##### TEXT #####
Systems Theory - Soundtracks For Imaginary Movies

Year of Release: 2004
Label: Independent Records
Catalog Number: IR24612
Format: CD
Total Time: 74:14:00

Systems Theory's latest release, Soundtracks For Imaginary Movies, evokes movies that would be impossible to realize in the real world. Why? Because the pieces are so convoluted - in a good way - that something as linear as a real film would be much harder to execute than imagine. I bet if you listen to this without reading the titles, the journey your imagination takes will be different than that suggested by the composers, and different again from any other person experiencing the same pieces of music -- your imagination becomes the unlisted instrument. There are just three men, plus an array of guests, who have created this sonic soundtrack to your subconscious: Greg Amov, Steven Davies-Morris and Mike Dickson, the array of guests being Diane Amov, Brian Daly, Dun Strummin (really? See, he plays guitar...), Michael Futreal and Cyndee Lee Rule (full credits in the usual spot below the review)
#####
Answer these questions using the review of Soundtracks For Imaginary Movies.
1. Which label is listed for the release?
2. What is the catalog number?
3. Which three men are named as the creators, apart from the guests?
##### DATA EXCERPT #####
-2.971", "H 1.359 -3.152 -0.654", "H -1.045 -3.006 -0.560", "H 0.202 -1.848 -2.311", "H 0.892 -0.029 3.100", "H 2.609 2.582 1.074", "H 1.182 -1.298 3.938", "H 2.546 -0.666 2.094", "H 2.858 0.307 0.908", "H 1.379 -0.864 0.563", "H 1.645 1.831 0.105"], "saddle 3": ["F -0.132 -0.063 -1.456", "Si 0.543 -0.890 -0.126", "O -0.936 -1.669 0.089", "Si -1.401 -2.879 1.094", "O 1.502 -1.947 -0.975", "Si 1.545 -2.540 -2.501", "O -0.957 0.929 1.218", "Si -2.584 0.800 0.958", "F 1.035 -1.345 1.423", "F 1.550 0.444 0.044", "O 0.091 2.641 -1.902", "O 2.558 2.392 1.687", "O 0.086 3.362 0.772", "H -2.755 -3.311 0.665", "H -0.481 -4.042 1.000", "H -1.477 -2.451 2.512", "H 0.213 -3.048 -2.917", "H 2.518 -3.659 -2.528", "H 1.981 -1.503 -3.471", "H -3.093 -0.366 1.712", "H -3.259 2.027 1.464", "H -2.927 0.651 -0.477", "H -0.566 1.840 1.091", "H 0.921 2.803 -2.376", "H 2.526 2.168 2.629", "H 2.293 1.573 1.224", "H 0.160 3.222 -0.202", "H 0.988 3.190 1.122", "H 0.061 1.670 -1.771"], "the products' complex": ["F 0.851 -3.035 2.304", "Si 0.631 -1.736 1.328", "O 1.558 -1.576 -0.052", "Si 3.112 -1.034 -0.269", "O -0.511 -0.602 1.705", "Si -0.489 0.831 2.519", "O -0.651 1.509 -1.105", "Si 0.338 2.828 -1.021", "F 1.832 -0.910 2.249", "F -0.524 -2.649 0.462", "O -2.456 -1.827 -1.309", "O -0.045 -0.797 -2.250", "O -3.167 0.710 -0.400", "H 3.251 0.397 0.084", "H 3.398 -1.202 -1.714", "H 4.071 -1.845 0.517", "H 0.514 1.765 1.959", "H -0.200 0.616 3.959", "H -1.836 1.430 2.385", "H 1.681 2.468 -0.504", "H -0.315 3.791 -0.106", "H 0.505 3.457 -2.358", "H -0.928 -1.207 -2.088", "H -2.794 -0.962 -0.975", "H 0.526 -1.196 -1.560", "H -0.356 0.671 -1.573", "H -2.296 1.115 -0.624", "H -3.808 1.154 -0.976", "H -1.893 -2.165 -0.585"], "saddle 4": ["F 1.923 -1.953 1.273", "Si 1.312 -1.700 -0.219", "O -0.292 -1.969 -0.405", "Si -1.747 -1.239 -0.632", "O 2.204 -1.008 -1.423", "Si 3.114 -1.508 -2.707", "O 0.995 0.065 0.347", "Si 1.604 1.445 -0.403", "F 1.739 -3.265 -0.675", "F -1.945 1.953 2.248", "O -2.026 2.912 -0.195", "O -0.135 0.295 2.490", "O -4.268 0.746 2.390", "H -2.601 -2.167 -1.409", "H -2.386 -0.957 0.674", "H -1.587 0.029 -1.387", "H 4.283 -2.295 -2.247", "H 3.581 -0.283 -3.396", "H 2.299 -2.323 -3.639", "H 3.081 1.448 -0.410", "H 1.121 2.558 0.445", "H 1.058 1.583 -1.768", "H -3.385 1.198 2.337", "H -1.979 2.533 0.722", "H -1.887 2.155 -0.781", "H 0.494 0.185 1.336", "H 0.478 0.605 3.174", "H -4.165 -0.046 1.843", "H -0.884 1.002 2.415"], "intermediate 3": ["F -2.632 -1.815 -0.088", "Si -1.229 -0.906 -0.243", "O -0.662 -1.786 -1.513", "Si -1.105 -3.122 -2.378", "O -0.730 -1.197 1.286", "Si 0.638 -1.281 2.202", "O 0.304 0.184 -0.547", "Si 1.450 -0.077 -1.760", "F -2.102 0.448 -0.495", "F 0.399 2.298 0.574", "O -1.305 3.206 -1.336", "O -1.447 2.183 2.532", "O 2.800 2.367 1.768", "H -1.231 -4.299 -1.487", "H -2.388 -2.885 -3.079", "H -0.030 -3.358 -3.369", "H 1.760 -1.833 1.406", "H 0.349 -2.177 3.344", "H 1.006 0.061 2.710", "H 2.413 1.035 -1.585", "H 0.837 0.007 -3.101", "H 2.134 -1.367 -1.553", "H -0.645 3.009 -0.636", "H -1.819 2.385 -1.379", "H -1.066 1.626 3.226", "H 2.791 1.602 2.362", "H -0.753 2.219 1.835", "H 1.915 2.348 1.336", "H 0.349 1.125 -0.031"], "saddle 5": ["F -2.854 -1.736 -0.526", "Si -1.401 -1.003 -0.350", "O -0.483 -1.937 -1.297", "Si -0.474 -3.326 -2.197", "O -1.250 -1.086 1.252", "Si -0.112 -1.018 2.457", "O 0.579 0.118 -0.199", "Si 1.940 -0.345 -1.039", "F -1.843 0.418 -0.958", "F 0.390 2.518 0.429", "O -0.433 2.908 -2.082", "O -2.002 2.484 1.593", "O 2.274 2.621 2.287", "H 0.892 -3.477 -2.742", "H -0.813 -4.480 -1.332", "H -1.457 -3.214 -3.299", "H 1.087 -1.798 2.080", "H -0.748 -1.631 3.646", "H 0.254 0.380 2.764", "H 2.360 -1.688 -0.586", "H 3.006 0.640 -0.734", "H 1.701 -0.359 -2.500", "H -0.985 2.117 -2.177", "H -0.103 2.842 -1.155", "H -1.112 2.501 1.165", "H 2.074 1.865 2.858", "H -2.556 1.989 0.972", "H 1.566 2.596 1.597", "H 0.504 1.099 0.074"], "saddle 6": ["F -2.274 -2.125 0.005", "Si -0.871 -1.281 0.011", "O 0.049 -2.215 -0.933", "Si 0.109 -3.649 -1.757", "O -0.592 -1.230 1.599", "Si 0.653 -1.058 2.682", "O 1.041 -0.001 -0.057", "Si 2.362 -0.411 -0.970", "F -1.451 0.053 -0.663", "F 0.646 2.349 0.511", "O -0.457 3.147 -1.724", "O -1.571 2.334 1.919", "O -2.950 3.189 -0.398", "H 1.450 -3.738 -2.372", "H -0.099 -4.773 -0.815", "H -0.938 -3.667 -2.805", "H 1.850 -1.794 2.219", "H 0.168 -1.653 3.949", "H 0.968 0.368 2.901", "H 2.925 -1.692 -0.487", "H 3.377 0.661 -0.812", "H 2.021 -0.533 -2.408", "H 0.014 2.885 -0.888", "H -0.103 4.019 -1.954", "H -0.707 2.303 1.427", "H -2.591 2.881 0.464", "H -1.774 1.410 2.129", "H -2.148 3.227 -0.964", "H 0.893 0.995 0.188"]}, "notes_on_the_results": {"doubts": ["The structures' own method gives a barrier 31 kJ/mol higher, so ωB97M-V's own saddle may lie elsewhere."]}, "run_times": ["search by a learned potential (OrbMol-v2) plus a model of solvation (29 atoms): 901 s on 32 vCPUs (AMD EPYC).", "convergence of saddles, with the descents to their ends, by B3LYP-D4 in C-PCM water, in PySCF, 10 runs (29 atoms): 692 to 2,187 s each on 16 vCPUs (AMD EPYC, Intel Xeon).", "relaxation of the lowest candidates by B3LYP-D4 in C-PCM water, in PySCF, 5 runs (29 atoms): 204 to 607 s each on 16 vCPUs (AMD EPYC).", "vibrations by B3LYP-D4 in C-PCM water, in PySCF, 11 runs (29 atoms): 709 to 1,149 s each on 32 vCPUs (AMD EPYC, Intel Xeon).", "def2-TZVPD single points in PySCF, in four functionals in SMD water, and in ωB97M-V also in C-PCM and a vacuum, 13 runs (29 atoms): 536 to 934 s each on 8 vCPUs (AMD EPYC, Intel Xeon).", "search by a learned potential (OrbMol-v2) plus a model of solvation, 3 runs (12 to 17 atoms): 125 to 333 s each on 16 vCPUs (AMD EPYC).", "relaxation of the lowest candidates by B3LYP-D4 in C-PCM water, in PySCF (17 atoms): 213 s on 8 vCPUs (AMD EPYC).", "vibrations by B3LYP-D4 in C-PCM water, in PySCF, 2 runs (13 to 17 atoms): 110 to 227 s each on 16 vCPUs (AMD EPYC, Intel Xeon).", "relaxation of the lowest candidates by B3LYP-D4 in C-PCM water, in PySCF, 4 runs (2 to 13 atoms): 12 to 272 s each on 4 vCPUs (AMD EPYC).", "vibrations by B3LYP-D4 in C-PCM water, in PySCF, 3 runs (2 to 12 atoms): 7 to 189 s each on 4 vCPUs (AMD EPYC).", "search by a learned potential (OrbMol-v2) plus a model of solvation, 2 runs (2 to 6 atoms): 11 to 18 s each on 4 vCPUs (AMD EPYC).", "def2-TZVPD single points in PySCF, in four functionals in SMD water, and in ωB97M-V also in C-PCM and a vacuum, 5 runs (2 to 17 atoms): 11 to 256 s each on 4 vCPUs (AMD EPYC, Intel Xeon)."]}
#####
WRITTEN RESPONSE:
1. The label is Independent Records.
2. The catalog number is IR24612.
3. The three men are Greg Amov, Steven Davies-Morris and Mike Dickson.